The backstory of the Sonoma County Barrel Auction

Last week's inaugural Sonoma County Barrel Auction was, by all accounts, a huge success but it didn't come easy, say insiders.|

Every major event has a backstory, a puzzle of infighting, negotiations and concessions before unity can be pieced together. The Sonoma County Barrel Auction is no exception.

By all accounts the inaugural event was a success logistically and financially. The auction raised $461,700, roughly a cool half million from lots snapped up by bidders impressed by Sonoma County wine.

However, creating unity for the event took some doing, according to some of the players involved.

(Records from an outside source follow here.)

Surrogate-model predictions

ML-predicted r2SCAN+rVV10 predicts that Pm-3m TiIr3(100) on F-43m ScPtSb(100) (remark: this method failed a lab check: work of separation) has a work of separation of 3.3 J/m².

ML-predicted r2SCAN+rVV10 predicts that the cubic ScPd3 (111)/cubic BaMoO3 (111) interface has a work of separation of 3.2 J/m².

ML-predicted r2SCAN+rVV10 predicts that the tetragonal TaO2 (100)/hexagonal Sm (0001) interface has a work of separation of 2.3 J/m².

ML-predicted r2SCAN+rVV10 predicts that the cubic V3Sn (110)/cubic GaAs (110) interface (remark: this method failed a lab check: work of separation) has a work of separation of 3.5 J/m².

ML-predicted r2SCAN+rVV10 predicts that the cubic Cr3Si (100)/cubic RbCl (110) interface (remark: this method failed a lab check: work of separation) has a work of separation of 0.8 J/m².

ML-predicted r2SCAN+rVV10 predicts that the cubic CuCl (110)/cubic K2PtCl6 (110) interface has a work of separation of 0.2 J/m².

ML-predicted r2SCAN+rVV10 predicts that the hexagonal Zr (10-11)/hexagonal Ho (0001) interface has a work of separation of 2.8 J/m².

ML-predicted r2SCAN+rVV10 predicts that the W2B (101) (CuAl2 type)–Au (111) interface (remark: this method has passed no lab check, and failed one on pairs that react) has a work of separation of 3.3 J/m².

ML-predicted r2SCAN+rVV10 gives the hexagonal Al5C3N (0001)/tetragonal CuBS2 (110) interface a work of separation of 0.5 J/m².

ML-predicted r2SCAN+rVV10 predicts that P-3m1 Pr2O2Se(0001) on Pnma GdGaO3(110) has a work of separation of 1.5 J/m².

ML-predicted r2SCAN+rVV10 gives the cubic YSe (100)/trigonal HfTe2 (0001) interface a work of separation of 0.8 J/m².

ML-predicted r2SCAN+rVV10 predicts that Fm-3m SrSe(100) on R-3c Ga2O3(10-11) has a work of separation of 1.4 J/m².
Estimated by a model fitted to DFT

surrogate r²SCAN+rVV10 predicts that a tetragonal Fe2B(001)/orthorhombic RuP2(010) junction (remark: this method failed a lab check: work of separation) has an ideal work of separation (W_sep) of 3.54 J/m2.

The new Sonoma County Barrel Auction required the Russian River Valley Winegrowers (RRVW) to rethink their Pinot Classic event since a barrel auction was going to be part of it.

Changing the event was initially disappointing to people like Mark McWilliams of Healdsburg’s Arista Winery, one of the organizers.

“The Pinot Classic was our baby, an original idea around a pinot event but we realized the challenge both financially and logistically as a small organization to put on an event of that caliber,” McWilliams said. “We felt we could have eventually pulled it off, but it would have been a slow process … It would have been a hard, long runway.”

In light of the Sonoma County Barrel Auction, the RRVW ultimately decided to forgo a barrel auction and even relinquished the name “Pinot Classic.”

The group has held onto La Paulée dinner as an auxiliary event of the Sonoma County Barrel Auction.

Traditionally, La Paulée dinner in France is held to celebrate the end of the harvest. Vintners would gather for a communal meal and bring special bottlings from their cellars to share.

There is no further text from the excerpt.